> [Task item]
Say how many lines in the listing contain the string "average", giving the number alone.

> [Source material]
Computed values

[r2SCAN] LaZnO in R-3m: average volume per atom = 20.3 Å³ per atom
[r2SCAN] Al2 As2 Si7 in R3m, rhombohedral: average volume per atom = 21.1 Å³ per atom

> [Exercise solution]
2